0
votes

Simple question for GCE users: are persistent boot disks safe to be used or data loss could occur?

I've seen that I can attach additional persistent disks, but what about the standard boot disks (that should be persistent as well) ? What happens during maintenance, equipment failures and so on ? Are these boot disks stored on hardware with built-in redundancy (raid and so on) ?

In other words, are a compute instance with persistent boot-disk similiar to a non-cloud VM stored on local RAID (from data-loss point of view) ? Usually cloud instances are volatile, a crash, shutdown, maintenance and so on, will destroy all data stored.

Obvisouly, i'll have backups.

2
Note: you can use a persistent disk created by any means (empty, then filled with data, from a snapshot, or from an image) to boot a VM. Creating from an image is the most common way of course. Disks created in this way should have the same durability characteristics as normal persistent disks. All persistent disks are stored with redundancy (like RAID) so hardware failures and maintenance events are invisible to users (modulo very rare events and bugs). Local SSD gives you access to a single physical SSD card on a VM and is not (guaranteed) persistent in the case of a crash.atomictom

2 Answers

0
votes

GCE Persistent Disks are designed to be durable and highly-available:

Persistent disks are durable network storage devices that your instances can access like physical disks in a desktop or a server. The data on each persistent disk is distributed across several physical disks. Compute Engine manages the physical disks and the data distribution to ensure redundancy and optimize performance for you.

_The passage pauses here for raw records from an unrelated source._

Within DFT (r2SCAN), Ti3Sn7O20 [Cmmm] is found to have a lattice thermal conductivity along the most conductive direction at 300 K (BTE, r2SCAN) of 18.60 W m⁻¹ K⁻¹.

Within DFT (r2SCAN), ZnBPO [R3m] (temperature: 300, grain: 20) is found to have a lattice thermal conductivity along the most conductive direction at 300 K (BTE, r2SCAN) of 29.72 W m⁻¹ K⁻¹, an isotopically pure average lattice thermal conductivity at 300 K (r2SCAN, BTE) of 30.27 W m⁻¹ K⁻¹, a 4ph scattering rate Γ_4ph normalised by the total rate for heat-carrying modes at 300 K (BTE with r2SCAN force constants) of 5.9 %, a κ-weighted median phonon MFP (r2SCAN, BTE, 300 K) of 157.9 nm, an a-axis lattice thermal conductivity at 300 K (r2SCAN, phonon BTE) of 29.72 W m⁻¹ K⁻¹ and a κ_ph(300 K) parallel to b from the Peierls–Boltzmann equation at the r²SCAN level of 29.72 W m⁻¹ K⁻¹.

Within r²SCAN+rVV10, GeIn₂S [I-42d] is found to have a lattice thermal conductivity along the most conductive direction at 300 K (BTE, r2SCAN) of 8.55 W m⁻¹ K⁻¹.

Within DFT (r2SCAN), Ca₂MgS₃ [P-3m1] (temperature: 300, grain: 20) is found to have a lattice thermal conductivity along the most conductive direction at 300 K (BTE, r2SCAN) of 10.12 W m⁻¹ K⁻¹, an isotopically pure average lattice thermal conductivity at 300 K (r2SCAN, BTE) of 9.11 W m⁻¹ K⁻¹, a 4ph scattering rate Γ_4ph normalised by the total rate for heat-carrying modes at 300 K (BTE with r2SCAN force constants) of 18.7 %, a κ-weighted median phonon MFP (r2SCAN, BTE, 300 K) of 16.0 nm, an a-axis lattice thermal conductivity at 300 K (r2SCAN, phonon BTE) of 8.22 W m⁻¹ K⁻¹ and a κ_ph(300 K) parallel to b from the Peierls–Boltzmann equation at the r²SCAN level of 8.22 W m⁻¹ K⁻¹.

Within DFT (r2SCAN), scheelite-type O₄PbW is found to have a lattice thermal conductivity along the most conductive direction at 300 K (BTE, r2SCAN) of 1.48 W m⁻¹ K⁻¹.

{"compound": "SiO2 (amorphous, OH-terminated, rearranged) with Cl substituted for OH at an areal density of 1.4 nm⁻²", "system": "1.45 nm² surface cell", "method": "rev-vdW-DF2//r²SCAN+rVV10", "remark": "one patch of a glass that a learned potential made", "surface-modification-induced change in vacuum level relative to the electrostatic potential at the slab center [eV]": 0.27}
{"compound": "tungsten disilicide (WSi2)", "space_group": "I4/mmm", "system": "C11b crystal stretched along [100] under a constant background P = −2 GPa, stress and strain given as increments from the hydrostatic state, all other stress increments relaxed to zero", "method": "r²SCAN", "remark": "past the first instability in r2SCAN", "tensile stress (true) at 15% extension [GPa]": 39.3, "tensile stress (true) at 15.6% extension [GPa]": 39.4, "tensile stress (true) at 16.2% extension [GPa]": 39.3, "tensile stress (true) at 16.9% extension [GPa]": 38.8, "tensile stress (true) at 17.5% extension [GPa]": 37.5}
{"compound": "a free-standing (011) film of 8 cation layers cut from polar orthorhombic (Pca21) ZrO2", "system": "polar axis c, with 3 HCl taken up on each face per 38 Å² cell", "method": "r²SCAN+rVV10", "remark": "not checked against measurements", "relative energy of the parent bulk polymorph, referenced to bulk monoclinic P21/c [meV per cation]": 34.8}
{"compound": "N2H4* dissociation to NH2NH* + H* at the (10-11) surface of ruthenium", "method": "RPBE//rev-vdW-DF2", "activation energy from the adsorbed reactant [eV]": 0.85, "TS energy vs. gas-phase reactant [eV]": -0.11}
{"compound": "gas-phase dissociative electron attachment e⁻ + ReO2Me → ReO2 + CH3⁻", "method": "ωB97M-V//ωB97X-D3(BJ)", "remark": "not checked against measurements", "thermodynamic energy threshold E_thr at 0 K [eV]": 3.41}
{"compound": "the reaction SiF2* → SiF* + F* on Si-terminated IrSi(011) (axes b < a < c)", "method": "r²SCAN+rVV10//rev-vdW-DF2", "remark": "the same calculation in rev-vdW-DF2 missed its lab check", "activation energy from the adsorbed reactant [eV]": 0.56, "TS energy vs. gas-phase reactant [eV]": -2.88}
{"compound": "gas-phase ion-pair formation e⁻ + GeF4(SMe2) → GeF4⁻ + Me2S⁺ + e⁻", "method": "ωB97M-V//ωB97X-D3(BJ)", "remark": "not checked against measurements", "thermodynamic energy threshold E_thr at 0 K [eV]": 7.54}
{"compound": "a-Al2O3 (7.2 F/nm²)", "system": "O atom (bonded to C) of intact adsorbed CO, adsorbate coverage of 0.90 per nm²", "method": "r²SCAN on r²SCAN+rVV10 geometries", "remark": "one small patch, and a learned potential made the glass; the surface is metastable, as it has a lower form; less sure, as electrons probably drifted into a level that the hole pulls down", "Bader atomic charge q(O) in the core-hole final state, hole charge counted [e]": -0.57, "increase in the adsorbate's Bader electron population with the core hole (an overestimate of the charge transfer)": 0.46}
{"compound": "anatase TiO2 with 3 Hf for Ti in 8 formula units", "system": "one quasi-random cell, stress-free, space group P2, the ideal anatase cell's axes a ≤ b", "method": "GGA-PBEsol", "remark": "the same calculation in r2SCAN+rVV10 missed its lab check; the cell is polar, so this may be a frozen ferroelectric's response", "a-axis soft-mode frequency [1/cm]": 30, "soft-mode frequency along the b axis [1/cm]": 30, "soft-mode frequency (E ∥ c) [1/cm]": 30, "relative contribution of the soft mode to the lattice dielectric constant along a": 0.51, "fractional soft-mode contribution to ε_ion along b": 0.51, "soft-mode dielectric strength normalised to the sum over all polar phonons (E ∥ c)": 0.17}
{"compound": "isolated neutral Be–Ba atom pair", "system": "energetically most favorable electronic state identified", "method": "scalar-relativistic r²SCAN", "gap from the lowest to the next electron configuration found with the atoms 2 Å apart [eV]": 0.51, "gap from the lowest to the next electron configuration found with the atoms 2.2 Å apart [eV]": 0.69, "gap from the lowest to the next electron configuration found with the atoms 2.4 Å apart [eV]": 0.44, "gap from the lowest to the next electron configuration found with the atoms 2.6 Å apart [eV]": 0.08}
{"compound": "a-InGaZnO4 (low density, 5.53 g/cc)", "system": "Zn atom (bonded to 4 O; 3.60 Å from the defect) at an O vacancy holding two H (charge +2; as one H on metal and a hydroxyl; the missing O was bonded to 2 In and 2 Zn; nearest metals In at 1.9 Å, In at 2.1 Å, Zn at 2.4 Å, Zn at 3.1 Å and Ga at 3.6 Å)", "method": "r²SCAN", "remark": "not checked against measurements; a learned potential made the glass; without the cell's charged background, about 0.2 eV higher per unit of positive charge; with the core hole its sign may differ", "Zn 1s binding energy shift in the initial-state approximation, relative to the Zn mean in the pristine film [eV]": 0.58, "initial-state contribution to the Zn 1s binding energy shift, referenced to the same atom with no defect present [eV]": 0.22}
{"compound": "Σ9 (771)/(-5-57) asymmetric tilt CSL boundary about the [1-10] axis in fcc Rh", "method": "GGA-PBEsol", "remark": "not checked against measurements", "W_sep [J m-2]": 4.12}
{"compound": "aqueous half-reaction [MoO2(OH)2(H2O)] + e⁻ ⇌ [MoO(OH)4]⁻", "method": "ωB97M-V/SMD//B3LYP-D4 with no outer waters and a literature proton hydration energy", "remark": "this method missed its lab check; the method's mean absolute error on like measurements is 0.49 V", "E⁰ vs. standard hydrogen electrode [V]": 0.09}
{"compound": "ZrO2 (polar orthorhombic Pca2₁) doped with Sc on 18.8% of the cation sublattice and charge-balanced by vacancies on 4.69% of O sites", "system": "zero external stress, one Zr26Sc6O61 SQS supercell, one domain, index 1 for the long axis and 3 for the polar axis, pointing along P relative to fluorite", "method": "HSE", "remark": "not checked against measurements; the polar phase is strongly distorted; a more distorted form of the stress-free polar phase is lower", "piezoelectric coefficient d31 [pm/V]": 15.5, "piezoelectric coefficient d32 [pm/V]": -6.1, "piezoelectric coefficient d15 [pm/V]": 13.8, "piezoelectric coefficient d24 [pm/V]": 44.9}
{"compound": "gaseous GaH2(OMe)", "system": "name: dihydrido(methoxo)gallium", "method": "ωB97M-V//ωB97X-D3(BJ)", "O 2p contribution to the orbital from which the electron is removed in vertical ionisation [%]": 72, "H 1s contribution to the orbital from which the electron is removed in vertical ionisation [%]": 14, "C 2p contribution to the orbital from which the electron is removed in vertical ionisation [%]": 6, "Ga 4p contribution to the orbital from which the electron is removed in vertical ionisation [%]": 5, "hole-orbital RMS radius (vertical ionisation) [Å]": 1.3}
{"compound": "near-surface B diffusion into the Si-terminated (112) slab of tetragonal MoSi2", "system": "B coverage 1.2 atoms/nm², from the most stable surface site to the most stable subsurface site up to 2.15 Å deep", "method": "r²SCAN+rVV10 + harmonic transition-state theory on rescaled rev-vdW-DF2 geometries and vibrations", "remark": "not checked against measurements", "decimal logarithm of the rate constant k in reciprocal seconds at 200 °C": 9.2, "decimal logarithm of the rate constant k in reciprocal seconds at 300 °C": 9.8, "decimal logarithm of the rate constant k in reciprocal seconds at 400 °C": 10.3}
{"compound": "reaction 4 PtSi(s) + PtCl2(CO)2(g) → 5/2 Pt2Si(s) + SiO2(s) + 2 C(s) + 1/2 SiCl4(g)", "method": "rev-vdW-DF2", "remark": "this method missed its lab check, putting depositions too far uphill", "electronic energy change of the reaction, ΔE [eV]": -7.60, "Gibbs free energy of reaction at 200 °C and 1 bar partial pressure of each gas [eV]": -6.58, "Gibbs free energy of reaction at 300 °C and 1 bar partial pressure of each gas [eV]": -6.39, "Gibbs free energy of reaction at 400 °C and 1 bar partial pressure of each gas [eV]": -6.19}
{"compound": "aqueous conversion of [Ru(C6H4O2)2(H2O)2]⁻ (octahedral, doublet, ligand bound by 4 phenolic O) to [Ru(C6H4O2)(C6H5O2)(OH)(H2O)2]⁻ (octahedral, doublet, ligand bound by 3 phenolic O, protonated at phenolic O)", "system": "balanced by liquid water; ligand, in any protonation state: catecholate", "method": "r²SCAN-D4/SMD//B3LYP-D4 with no outer waters", "remark": "not checked against measurements", "ΔG⦵ at 25 °C [kJ/mol]": 28.5}
{"compound": "a shorted capacitor of polar (Pca21) Hf0.5Zr0.5O2 (001) between Mo(110) electrodes", "system": "8 cation planes thick, ordered alloy, bcc Mo strained to fit the film, abrupt single-domain model, polarization counted from cubic fluorite, with 1 O removed for each outermost cation at its top interface, polarized toward the top interface", "method": "TASK on r²SCAN+rVV10 geometries", "remark": "the same calculation in HSE06 missed its lab check", "Schottky barrier for electrons Φ_Bn (P away from the contact) [eV]": 1.73, "electron Schottky barrier height with polarization pointing toward the interface [eV]": 0.52, "φ_Bp at the interface where P points from the electrode into the film [eV]": 3.58, "Schottky barrier for holes Φ_Bp (P toward the contact) [eV]": 4.78}
{"compound": "monoclinic HfO2", "space_group": "P21/c", "system": "Mn on Hf's site, charge +2, spin 5/2, about C1 symmetry, nucleus: O with 3 Hf at 2.14 to 2.20 Å, 2.92 Å from the atom with the most spin", "method": "HSE", "¹⁷O hyperfine coupling (A_xx + A_yy + A_zz)/3 [MHz]": -9.92, "uniaxial hyperfine constant b of the oxygen-17 nucleus (A∥ = a + 2b) [MHz]": -24.0, "¹⁷O quadrupole coupling constant [MHz]": -12.6, "η_Q": 0.03, "integrated spin magnetization in the atom's Voronoi volume [electrons]": 0.767, "s contribution to the site's PAW-sphere spin magnetisation [electrons]": 0.012}
{"compound": "bare TiO2 anatase (101)", "system": "etch step SF6(g) → F (on 1 Ti) + SF5 (on 1 O) (SF6 breaking its S-F bond), 1.16 nm² surface cell", "method": "rev-vdW-DF2//r²SCAN+rVV10", "remark": "not checked against measurements", "adsorption energy before reaction (negative if bound) [eV]": -0.23, "energy change from the separated reactants to the product [eV]": -1.05}
{"compound": "isolated neutral Cr–Zn atom pair", "system": "lowest state identified, atoms colliding head-on, vs. initial relative kinetic energy", "method": "scalar-relativistic r²SCAN", "remark": "not checked against measurements", "r_min(E = 1 eV) [Å]": 2.002, "r_min(E = 3 eV) [Å]": 1.803, "r_min(E = 10 eV) [Å]": 1.524, "r_min(E = 30 eV) [Å]": 1.252, "r_min(E = 100 eV) [Å]": 0.972, "r_min(E = 300 eV) [Å]": 0.735}
{"compound": "the reaction SiCl3OC(CH3)(CHC(CH3)(O))* → SiCl2OC(CH3)(CHC(CH3)(O))* + Cl* on Co/Si-terminated CoSi(100)", "method": "harmonic transition-state theory on RPBE//rev-vdW-DF2", "remark": "a lower, chelated state may have been missed", "200 °C forward rate constant, log10(k/s⁻¹)": 5.3, "300 °C forward rate constant, log10(k/s⁻¹)": 6.6, "400 °C forward rate constant, log10(k/s⁻¹)": 7.5}
{"compound": "diamond cubic silicon", "space_group": "Fd-3m", "system": "Ba on a lattice site (Ba_Si)", "method": "r²SCAN", "remark": "the spin is unsure", "no. of unpaired e⁻ (charge +1)": 1, "no. of unpaired e⁻ (charge 0)": 0.0, "no. of unpaired e⁻ (charge -1)": 1, "on-site magnetic moment of Ba in the +1 charge state, integrated over the PAW sphere [μ_B]": 0.03, "on-site magnetic moment of Ba in the -1 charge state, integrated over the PAW sphere [μ_B]": 0.01}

(emphasis my own, source: Google documentation)

You have a choice of zonal or regional (currently in public beta) persistent disks, on an HDD or SSD-based platform. For boot disks, only zonal disks are supported as of the time of this writing.

As the name suggests, zonal disks are only guaranteed to persist their data within a single zone; outage or failure of that zone may render the data unavailable. Writes to regional disks are replicated to two zones in a region to safeguard against the outage of any one zone. The Google Compute Engine console, "Disks" section will show you that boot disks for your instances are zonal persistent disks.

Irrespective of the durability, it is obviously wise to keep your own backups of your persistent disks in another form of storage to safeguard other mechanisms for data loss, such as corruption in your application or user error by an operator. Snapshots of persistent disks are replicated to other regions; however, be aware of their lifecycle in the event the parent disk is deleted.

In addition to reviewing the comprehensive page linked above, I recommend reviewing the relevant SLA documentation to ascertain the precise guarantees and service levels offered to you.

Usually cloud instances are volatile, a crash, shutdown, maintenance and so on, will destroy all data stored.

The cloud model does indeed prefer instances which are stateless and can be replaced at will. This offers many scalability and robustness advantages, which can be achieved using managed instance groups, for example. However, you can use VMs for persistent storage if desired.

1
votes

normally the data boot disk should be ok with restart and other maintenance operation. But it will be deleted with the compute by default.

If you use managed-instance-group, preemptible compute... and you want persistent data, you should use another storage system. If you juste use compute as is, it should be safe enough with backup.

I still think an additional persistent disk or another storage system is a better way to do things. But it's only my opinion.